Instructions for the task
Output every entry exactly as it appears.

[Data entries]
{"compound": "hexagonal As1 Au1 O2 Ti4", "space_group": "P-6m2, no. 187", "method": "MACE-MPA-0 (machine-learned potential)", "remark": "doubtful: it relaxed to a cell whose proportions differ from the given one's by over 8%", "lowest zone-center optical phonon frequency (negative if imaginary) [cm⁻¹]": 56.33}
{"compound": "trigonal O3 Ti5 Zr1", "space_group": "P31m, no. 157", "method": "LDA", "E_form [eV per atom]": -2.08}
{"compound": "LiNbRhTl", "space_group": "F-43m", "method": "PBEsol", "mean atomic volume [Å³/atom]": 15.7}
{"compound": "cubic Ti1 W1", "space_group": "Fd-3m, no. 227", "method": "r²SCAN+SOC", "remark": "doubtful", "mean carrier speed at the Fermi energy [10⁵ m/s]": 4.070}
## AuAlTeSe (P4/nmm, No. 129)
MACE-MPA-0 (machine-learned potential) results
remark: without LO-TO splitting
top optical phonon: 270 cm-1

## SnO2 (P6222)
rigid-ion Morse (force field) results
remark: without LO-TO splitting
top optical phonon: 902 cm-1
lab value: SnO2 (rutile, P42/mnm): highest zone-centre phonon = 782 cm⁻¹ (single crystal, B2g, Raman active)

## wurtzite MgO (P6₃mc, No. 186), applied [1-100]–[11-20] shear of +2.25%
PET-OMAD-S (machine-learned potential) results
remark: without LO-TO splitting
top optical phonon: 525 cm-1
lab value: unstrained MgO (rocksalt, Fm-3m): highest zone-centre phonon = 396 cm⁻¹ (single crystal, 300 K, infrared spectroscopic ellipsometry)

## alpha-NaAlO₂
SevenNet-0 (machine-learned potential) results
remark: without LO-TO splitting
top optical phonon: 658 cm-1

Solved problem
{"compound": "hexagonal As1 Au1 O2 Ti4", "space_group": "P-6m2, no. 187", "method": "MACE-MPA-0 (machine-learned potential)", "remark": "doubtful: it relaxed to a cell whose proportions differ from the given one's by over 8%", "lowest zone-center optical phonon frequency (negative if imaginary) [cm⁻¹]": 56.33}
{"compound": "trigonal O3 Ti5 Zr1", "space_group": "P31m, no. 157", "method": "LDA", "E_form [eV per atom]": -2.08}
{"compound": "LiNbRhTl", "space_group": "F-43m", "method": "PBEsol", "mean atomic volume [Å³/atom]": 15.7}
{"compound": "cubic Ti1 W1", "space_group": "Fd-3m, no. 227", "method": "r²SCAN+SOC", "remark": "doubtful", "mean carrier speed at the Fermi energy [10⁵ m/s]": 4.070}
## AuAlTeSe (P4/nmm, No. 129)
MACE-MPA-0 (machine-learned potential) results
remark: without LO-TO splitting
top optical phonon: 270 cm-1

## SnO2 (P6222)
rigid-ion Morse (force field) results
remark: without LO-TO splitting
top optical phonon: 902 cm-1
lab value: SnO2 (rutile, P42/mnm): highest zone-centre phonon = 782 cm⁻¹ (single crystal, B2g, Raman active)

## wurtzite MgO (P6₃mc, No. 186), applied [1-100]–[11-20] shear of +2.25%
PET-OMAD-S (machine-learned potential) results
remark: without LO-TO splitting
top optical phonon: 525 cm-1
lab value: unstrained MgO (rocksalt, Fm-3m): highest zone-centre phonon = 396 cm⁻¹ (single crystal, 300 K, infrared spectroscopic ellipsometry)

## alpha-NaAlO₂
SevenNet-0 (machine-learned potential) results
remark: without LO-TO splitting
top optical phonon: 658 cm-1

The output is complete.